What is needed:
Using the message on large TLB pages, answer these questions.
1. Into which Linux version was the patch merged?
2. What value does the key have if the user wants the huge pages as private?
3. What does sys_alloc_hugepages return on success?

Passage shown:
- - - -
Rohit Seth recently added support for the use of large TLB pages on
Linux if the processor architecture supports them (I believe the
SPARC, IA32, and IA64 have hugetlb support, more archs will probably
be added). The patch was merged into Linux 2.5.36, so it will more
than likely be in Linux 2.6. For more information on large TLB pages
and why they are generally viewed to improve database performance, see
here:
http://lwn.net/Articles/6535/ (the patch this refers to is an earlier implementation, I believe, but the
ideais the same) http://lwn.net/Articles/10293/ (item #4)
I'd like to enable PostgreSQL to use large TLB pages, if the OS and
processor support them. In talking to the author of the TLB patches
for Linux (Rohit Seth), he described the current API:
======
1) Only two system calls. These are:
sys_alloc_hugepages(int key, unsigned long addr, unsigned long len, int prot, int flag)
sys_free_hugepages(unsigned long addr)
Key will be equal to zero if user wants these huge pages as private.
A positive int value will be used for unrelated apps to share the same
physical huge pages.
addr is the user prefered address. The kernel may decide to allocate
a different virtual address (depending on availability and alignment
factors).
len is the requested size of memory wanted by user app.
prot could get the value of PROT_READ, PROT_WRITE, PROT_EXEC
flag: The only allowed value right now is IPC_CREAT, which in case of
shred hugepages (across processes) tells the kernel to create a new
segment if none is already created. If this flag is not provided and
there is no hugepage segment corresponding to the "key" then ENOENT is
returned. More like on the lines of IPC_CREAT flag for shmget
routine.
On success sys_alloc_hugepages returns the virtual address allocated
by kernel.
=====
So as I understand it, we would basically replace the calls to
shmget(), shmdt(), etc. with these system calls. The behavior will be
slightly different, however -- I'm not sure if this API supports
everything we expect the SysV IPC API to support (e.g. telling the #
of clients attached to a given segment). Can anyone comment on
exactly what functionality we expect when dealing with the storage
mechanism of the shared buffer?
Any comments would be appreciated.
Cheers,
Neil
--
Neil Conway <neilc@samurai.com> || PGP Key ID: DB3C29FC
- - - -
Excerpted data:
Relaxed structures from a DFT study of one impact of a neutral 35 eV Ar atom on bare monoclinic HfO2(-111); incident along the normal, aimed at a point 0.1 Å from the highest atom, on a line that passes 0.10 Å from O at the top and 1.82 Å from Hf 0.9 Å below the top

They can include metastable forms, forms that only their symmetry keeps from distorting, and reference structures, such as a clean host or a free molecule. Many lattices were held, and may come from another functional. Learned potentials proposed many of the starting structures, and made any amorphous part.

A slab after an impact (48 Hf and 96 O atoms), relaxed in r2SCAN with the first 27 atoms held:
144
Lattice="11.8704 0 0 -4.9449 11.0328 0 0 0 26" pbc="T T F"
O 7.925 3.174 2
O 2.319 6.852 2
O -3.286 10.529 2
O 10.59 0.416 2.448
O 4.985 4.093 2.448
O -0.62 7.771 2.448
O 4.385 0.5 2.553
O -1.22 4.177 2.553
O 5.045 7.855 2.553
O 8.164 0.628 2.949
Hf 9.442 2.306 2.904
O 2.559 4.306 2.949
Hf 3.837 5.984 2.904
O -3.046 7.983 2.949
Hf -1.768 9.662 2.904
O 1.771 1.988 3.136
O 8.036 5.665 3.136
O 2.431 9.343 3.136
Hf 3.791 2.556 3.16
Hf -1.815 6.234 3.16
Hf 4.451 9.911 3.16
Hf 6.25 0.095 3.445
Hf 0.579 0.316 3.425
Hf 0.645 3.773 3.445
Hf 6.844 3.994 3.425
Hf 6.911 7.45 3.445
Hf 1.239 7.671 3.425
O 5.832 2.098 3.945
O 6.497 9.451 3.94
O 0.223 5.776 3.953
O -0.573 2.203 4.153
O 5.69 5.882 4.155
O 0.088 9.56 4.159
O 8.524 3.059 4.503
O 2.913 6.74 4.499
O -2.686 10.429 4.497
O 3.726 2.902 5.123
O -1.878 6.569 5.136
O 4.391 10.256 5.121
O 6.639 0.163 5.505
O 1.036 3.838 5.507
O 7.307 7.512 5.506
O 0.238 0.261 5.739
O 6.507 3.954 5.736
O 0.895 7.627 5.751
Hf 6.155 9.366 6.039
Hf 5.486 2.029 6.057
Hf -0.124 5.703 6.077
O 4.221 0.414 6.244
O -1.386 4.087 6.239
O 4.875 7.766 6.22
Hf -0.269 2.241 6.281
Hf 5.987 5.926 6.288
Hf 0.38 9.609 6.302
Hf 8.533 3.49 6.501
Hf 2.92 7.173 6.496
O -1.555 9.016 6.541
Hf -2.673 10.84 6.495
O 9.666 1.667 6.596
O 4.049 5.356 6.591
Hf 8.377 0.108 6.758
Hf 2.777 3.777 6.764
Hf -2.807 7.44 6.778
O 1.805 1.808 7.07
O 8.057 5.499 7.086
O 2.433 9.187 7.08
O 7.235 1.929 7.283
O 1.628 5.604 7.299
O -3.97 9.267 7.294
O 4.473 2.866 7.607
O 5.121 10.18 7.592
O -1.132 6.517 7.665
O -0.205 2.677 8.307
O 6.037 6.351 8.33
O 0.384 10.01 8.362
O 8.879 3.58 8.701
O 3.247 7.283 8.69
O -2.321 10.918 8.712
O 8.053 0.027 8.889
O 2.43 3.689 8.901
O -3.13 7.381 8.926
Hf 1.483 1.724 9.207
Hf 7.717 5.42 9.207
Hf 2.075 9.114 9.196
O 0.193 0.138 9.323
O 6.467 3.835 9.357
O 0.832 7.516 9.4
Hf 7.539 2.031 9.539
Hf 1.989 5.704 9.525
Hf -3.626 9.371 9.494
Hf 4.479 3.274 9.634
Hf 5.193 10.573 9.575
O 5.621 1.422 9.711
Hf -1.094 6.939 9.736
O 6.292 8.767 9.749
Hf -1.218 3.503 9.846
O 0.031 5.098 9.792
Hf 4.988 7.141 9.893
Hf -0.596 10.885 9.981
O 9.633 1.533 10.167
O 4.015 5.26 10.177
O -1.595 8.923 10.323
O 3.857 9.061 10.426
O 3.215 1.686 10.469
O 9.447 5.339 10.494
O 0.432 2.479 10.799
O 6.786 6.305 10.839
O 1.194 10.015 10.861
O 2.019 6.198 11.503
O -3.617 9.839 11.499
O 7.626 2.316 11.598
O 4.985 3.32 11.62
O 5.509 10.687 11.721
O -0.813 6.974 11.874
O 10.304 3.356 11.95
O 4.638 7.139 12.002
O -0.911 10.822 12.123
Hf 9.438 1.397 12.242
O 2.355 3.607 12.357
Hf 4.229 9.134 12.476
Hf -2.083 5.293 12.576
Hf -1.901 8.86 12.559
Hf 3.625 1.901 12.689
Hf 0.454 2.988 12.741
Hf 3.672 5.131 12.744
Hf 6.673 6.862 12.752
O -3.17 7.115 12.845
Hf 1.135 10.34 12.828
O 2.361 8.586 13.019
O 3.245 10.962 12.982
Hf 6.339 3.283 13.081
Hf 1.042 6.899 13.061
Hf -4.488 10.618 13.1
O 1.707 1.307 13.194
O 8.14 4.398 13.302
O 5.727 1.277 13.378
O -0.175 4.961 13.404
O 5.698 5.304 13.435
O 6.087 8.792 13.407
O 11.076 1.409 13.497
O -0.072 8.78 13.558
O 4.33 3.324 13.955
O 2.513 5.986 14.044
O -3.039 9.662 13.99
- - - -
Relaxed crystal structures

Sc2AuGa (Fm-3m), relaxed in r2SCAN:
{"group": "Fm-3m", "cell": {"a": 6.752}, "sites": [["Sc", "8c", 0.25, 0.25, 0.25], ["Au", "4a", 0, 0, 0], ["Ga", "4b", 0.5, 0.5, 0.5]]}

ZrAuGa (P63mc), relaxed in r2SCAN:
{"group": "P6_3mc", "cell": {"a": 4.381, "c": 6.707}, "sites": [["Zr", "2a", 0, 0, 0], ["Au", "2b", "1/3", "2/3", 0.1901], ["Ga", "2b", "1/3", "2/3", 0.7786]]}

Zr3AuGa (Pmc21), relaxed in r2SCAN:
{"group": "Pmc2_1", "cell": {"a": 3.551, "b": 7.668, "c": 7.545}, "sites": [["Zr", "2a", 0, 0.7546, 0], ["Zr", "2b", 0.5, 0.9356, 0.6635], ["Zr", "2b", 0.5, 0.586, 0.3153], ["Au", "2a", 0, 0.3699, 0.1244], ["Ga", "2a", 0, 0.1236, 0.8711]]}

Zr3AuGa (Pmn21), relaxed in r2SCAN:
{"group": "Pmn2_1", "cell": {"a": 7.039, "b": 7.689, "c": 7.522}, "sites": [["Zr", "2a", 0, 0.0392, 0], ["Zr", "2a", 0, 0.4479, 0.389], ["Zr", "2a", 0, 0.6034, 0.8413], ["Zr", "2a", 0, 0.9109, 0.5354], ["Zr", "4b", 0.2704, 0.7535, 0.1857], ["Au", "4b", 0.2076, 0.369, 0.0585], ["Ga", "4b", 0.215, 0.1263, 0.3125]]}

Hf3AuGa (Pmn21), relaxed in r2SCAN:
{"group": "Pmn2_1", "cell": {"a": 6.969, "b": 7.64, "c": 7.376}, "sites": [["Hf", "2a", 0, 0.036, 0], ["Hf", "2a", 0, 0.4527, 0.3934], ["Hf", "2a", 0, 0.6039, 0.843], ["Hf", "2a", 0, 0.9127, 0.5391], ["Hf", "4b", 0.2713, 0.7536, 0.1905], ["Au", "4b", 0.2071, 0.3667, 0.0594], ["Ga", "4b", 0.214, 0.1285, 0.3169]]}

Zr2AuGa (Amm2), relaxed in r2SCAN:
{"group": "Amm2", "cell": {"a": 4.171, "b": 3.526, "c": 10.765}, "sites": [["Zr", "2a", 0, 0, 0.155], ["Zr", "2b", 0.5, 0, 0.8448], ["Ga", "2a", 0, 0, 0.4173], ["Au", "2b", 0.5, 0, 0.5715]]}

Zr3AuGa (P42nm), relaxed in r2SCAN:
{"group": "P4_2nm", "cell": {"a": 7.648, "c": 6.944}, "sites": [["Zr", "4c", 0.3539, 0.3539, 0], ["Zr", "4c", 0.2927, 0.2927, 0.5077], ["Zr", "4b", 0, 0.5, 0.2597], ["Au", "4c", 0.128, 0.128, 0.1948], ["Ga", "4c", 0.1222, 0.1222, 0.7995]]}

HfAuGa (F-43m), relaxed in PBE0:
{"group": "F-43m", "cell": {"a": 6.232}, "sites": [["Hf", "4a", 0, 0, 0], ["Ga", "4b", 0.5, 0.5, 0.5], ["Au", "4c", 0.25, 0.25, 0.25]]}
- - - -
Solved exercise:
1. Linux 2.5.36
2. Zero
3. The virtual address allocated by the kernel